Add Website
This document briefly describes how to add a new websites to HakuNeko.
WARN
When making requests to a website, only use the methods provided by /src/engine/platform/FetchProvider.ts, since it wraps some tricks to bypass certain restrictions.
About Decorators
The latest version of HakuNeko adds support for defining and using decorators. Decorates can add one or more pre-defined behaviors to a class definition. This is useful if the same behavior should be applied to multiple classes, such as opening an HTML page, find a certain img
tag and extract its src
attribute.
TIP
All decorators are extensively documented. In Visual Studio Code the documentation will be shown in an tooltip of a decorator.
Add a Manga Website
Each new wesbite must extend the DecoratableMangaScraper
located in /src/engine/providers/MangaPlugin.ts. Get started by creating a new typescript file in /src/engine/websites based on the name of the website, e.g. MySampleMangas.ts. Use the following boiler plate, but customize the constructor with appropriate arguments for the website:
identifier
a unique string to distinguish and identifiy this website implementationname
a user friendly string that will be shown as the name of the websiteurl
the origin of the website...tags
one or more comma seperated tags used to describe/categorize the content of the website
Afterwards, run node ./scripts/website-index.js
to automatically update the import in _/src/engine/websites/index.ts (otherwise the website will not be available in HakuNeko).
MySampleMangas.ts
import { Tags } from '../Tags';
import { DecoratableMangaScraper } from '../providers/MangaPlugin';
export default class extends DecoratableMangaScraper {
public constructor() {
super('mysamplemangas', 'My Sample Mangas', 'https://my-sample-mangas.net', Tags.Media.Manga, Tags.Language.English);
}
}
Provide Icon (optional)
Each website may provide an icon to make it easier for users to identify the website (e.g. in the user interface). After finding or creating an icon, store it along the previously created file (e.g. as MySampleMangas.webp) and use WEBP with a quality of 50% and size of 64x64, to ensure it size is below 4 KB. In the existing implementation import the icon and override the Icon
property.
────────────────
Answer these questions from the HakuNeko guide above.
(a) Why should only the methods provided by FetchProvider.ts be used when making requests to a website?
(b) Which command must be run to update the import automatically?
(c) What format, quality and dimensions should a website's icon have?

*DATA RECORDS*
────────────────
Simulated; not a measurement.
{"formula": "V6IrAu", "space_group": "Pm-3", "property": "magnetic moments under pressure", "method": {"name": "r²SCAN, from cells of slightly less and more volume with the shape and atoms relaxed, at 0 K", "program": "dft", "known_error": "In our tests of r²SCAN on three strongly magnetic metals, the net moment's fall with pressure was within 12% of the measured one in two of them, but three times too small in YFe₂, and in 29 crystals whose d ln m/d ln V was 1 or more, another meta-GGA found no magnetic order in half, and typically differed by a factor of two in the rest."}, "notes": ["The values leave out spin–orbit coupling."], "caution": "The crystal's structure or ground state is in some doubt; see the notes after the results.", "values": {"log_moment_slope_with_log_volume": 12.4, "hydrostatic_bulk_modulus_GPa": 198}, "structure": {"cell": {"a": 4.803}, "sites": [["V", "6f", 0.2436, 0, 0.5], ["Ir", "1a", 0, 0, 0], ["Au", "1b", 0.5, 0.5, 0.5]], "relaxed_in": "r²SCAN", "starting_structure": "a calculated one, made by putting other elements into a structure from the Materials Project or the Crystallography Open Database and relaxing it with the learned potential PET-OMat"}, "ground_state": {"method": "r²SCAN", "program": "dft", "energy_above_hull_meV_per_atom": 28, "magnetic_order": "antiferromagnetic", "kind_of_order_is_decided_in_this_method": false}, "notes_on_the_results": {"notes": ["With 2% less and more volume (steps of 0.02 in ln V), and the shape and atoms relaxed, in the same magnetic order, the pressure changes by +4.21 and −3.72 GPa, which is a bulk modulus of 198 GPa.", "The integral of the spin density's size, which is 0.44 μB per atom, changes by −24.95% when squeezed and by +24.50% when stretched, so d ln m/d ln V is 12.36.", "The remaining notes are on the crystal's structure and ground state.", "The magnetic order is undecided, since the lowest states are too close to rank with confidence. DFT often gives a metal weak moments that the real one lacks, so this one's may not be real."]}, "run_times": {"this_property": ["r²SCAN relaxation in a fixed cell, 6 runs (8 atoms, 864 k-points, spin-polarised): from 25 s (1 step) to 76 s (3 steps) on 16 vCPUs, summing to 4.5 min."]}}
────────────────
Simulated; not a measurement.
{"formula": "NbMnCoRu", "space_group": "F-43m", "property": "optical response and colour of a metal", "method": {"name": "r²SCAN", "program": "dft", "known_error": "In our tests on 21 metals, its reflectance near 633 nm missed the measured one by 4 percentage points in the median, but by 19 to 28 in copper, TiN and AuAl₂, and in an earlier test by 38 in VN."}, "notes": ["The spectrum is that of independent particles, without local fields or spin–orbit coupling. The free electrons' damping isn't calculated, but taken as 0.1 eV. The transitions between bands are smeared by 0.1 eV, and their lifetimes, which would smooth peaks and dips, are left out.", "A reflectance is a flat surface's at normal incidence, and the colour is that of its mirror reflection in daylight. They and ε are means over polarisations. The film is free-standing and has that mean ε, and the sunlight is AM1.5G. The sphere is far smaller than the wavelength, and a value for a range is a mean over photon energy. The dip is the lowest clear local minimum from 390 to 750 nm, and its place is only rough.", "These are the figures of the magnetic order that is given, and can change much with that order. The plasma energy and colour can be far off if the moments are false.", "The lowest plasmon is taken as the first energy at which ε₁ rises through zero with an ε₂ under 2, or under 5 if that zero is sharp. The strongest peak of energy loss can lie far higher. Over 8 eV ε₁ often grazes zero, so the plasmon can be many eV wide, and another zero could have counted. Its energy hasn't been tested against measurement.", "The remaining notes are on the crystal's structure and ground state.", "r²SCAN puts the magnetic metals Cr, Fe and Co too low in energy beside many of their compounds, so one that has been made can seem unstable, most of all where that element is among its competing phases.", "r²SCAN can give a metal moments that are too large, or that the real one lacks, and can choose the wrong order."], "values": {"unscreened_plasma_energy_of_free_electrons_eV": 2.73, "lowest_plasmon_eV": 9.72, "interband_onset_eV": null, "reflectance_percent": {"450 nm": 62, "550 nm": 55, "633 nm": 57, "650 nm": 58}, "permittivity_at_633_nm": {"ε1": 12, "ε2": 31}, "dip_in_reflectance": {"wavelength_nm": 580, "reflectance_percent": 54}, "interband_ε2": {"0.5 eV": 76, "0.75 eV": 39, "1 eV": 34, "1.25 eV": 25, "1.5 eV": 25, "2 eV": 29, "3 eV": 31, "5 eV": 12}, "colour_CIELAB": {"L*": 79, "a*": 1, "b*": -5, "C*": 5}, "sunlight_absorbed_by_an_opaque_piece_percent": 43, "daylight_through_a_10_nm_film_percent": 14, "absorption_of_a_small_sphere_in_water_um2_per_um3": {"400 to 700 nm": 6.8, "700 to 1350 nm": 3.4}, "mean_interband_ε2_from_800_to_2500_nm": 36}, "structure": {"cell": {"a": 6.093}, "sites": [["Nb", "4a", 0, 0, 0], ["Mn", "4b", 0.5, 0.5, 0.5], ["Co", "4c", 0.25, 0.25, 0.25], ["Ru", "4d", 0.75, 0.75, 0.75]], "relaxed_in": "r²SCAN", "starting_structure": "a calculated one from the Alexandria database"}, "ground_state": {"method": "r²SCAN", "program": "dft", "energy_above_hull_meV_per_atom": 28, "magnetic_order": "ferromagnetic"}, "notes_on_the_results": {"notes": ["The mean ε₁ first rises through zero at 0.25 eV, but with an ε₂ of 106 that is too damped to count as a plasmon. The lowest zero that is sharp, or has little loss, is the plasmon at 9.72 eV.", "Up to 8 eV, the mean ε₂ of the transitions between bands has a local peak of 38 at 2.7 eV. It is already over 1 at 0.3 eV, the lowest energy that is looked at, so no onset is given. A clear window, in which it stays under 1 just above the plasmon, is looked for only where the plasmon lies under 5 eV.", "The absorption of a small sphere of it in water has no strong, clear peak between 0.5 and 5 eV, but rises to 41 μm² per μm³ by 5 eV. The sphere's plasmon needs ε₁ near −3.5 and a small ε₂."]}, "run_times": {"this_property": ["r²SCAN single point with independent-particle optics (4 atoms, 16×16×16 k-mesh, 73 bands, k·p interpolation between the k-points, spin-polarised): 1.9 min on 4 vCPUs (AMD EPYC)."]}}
────────────────
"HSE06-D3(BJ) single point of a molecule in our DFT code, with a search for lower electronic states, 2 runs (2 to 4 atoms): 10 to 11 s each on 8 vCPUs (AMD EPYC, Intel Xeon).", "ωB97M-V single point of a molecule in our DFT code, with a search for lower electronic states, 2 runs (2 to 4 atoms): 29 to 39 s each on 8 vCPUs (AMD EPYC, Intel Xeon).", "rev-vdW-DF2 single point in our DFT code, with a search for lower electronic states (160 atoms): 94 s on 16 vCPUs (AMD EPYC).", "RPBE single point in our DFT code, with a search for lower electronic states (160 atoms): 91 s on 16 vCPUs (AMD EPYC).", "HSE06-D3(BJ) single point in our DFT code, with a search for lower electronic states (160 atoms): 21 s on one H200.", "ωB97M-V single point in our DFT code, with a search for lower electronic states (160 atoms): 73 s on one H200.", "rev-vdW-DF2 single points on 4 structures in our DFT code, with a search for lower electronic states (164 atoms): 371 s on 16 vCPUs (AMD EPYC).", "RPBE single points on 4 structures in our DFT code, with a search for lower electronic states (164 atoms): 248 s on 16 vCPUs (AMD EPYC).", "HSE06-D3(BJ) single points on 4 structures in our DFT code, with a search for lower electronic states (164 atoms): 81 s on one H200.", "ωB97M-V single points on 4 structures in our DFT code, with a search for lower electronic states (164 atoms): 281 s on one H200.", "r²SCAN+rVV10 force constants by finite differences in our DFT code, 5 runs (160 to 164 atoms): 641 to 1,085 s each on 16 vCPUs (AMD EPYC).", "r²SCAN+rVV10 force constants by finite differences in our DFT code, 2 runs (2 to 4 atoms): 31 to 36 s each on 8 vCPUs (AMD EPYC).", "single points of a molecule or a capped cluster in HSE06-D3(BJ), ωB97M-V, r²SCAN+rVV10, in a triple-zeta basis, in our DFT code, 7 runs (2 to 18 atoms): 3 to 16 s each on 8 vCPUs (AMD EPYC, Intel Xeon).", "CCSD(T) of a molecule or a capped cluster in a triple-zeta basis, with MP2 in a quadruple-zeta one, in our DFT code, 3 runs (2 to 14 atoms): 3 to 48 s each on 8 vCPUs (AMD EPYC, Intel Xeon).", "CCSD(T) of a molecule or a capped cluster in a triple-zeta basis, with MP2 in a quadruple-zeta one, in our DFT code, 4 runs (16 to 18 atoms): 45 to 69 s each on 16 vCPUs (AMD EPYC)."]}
────────────────
*FINISHED EXERCISE*
(a) It wraps some tricks to bypass certain restrictions.
(b) node ./scripts/website-index.js
(c) WEBP, with a quality of 50% and a size of 64x64.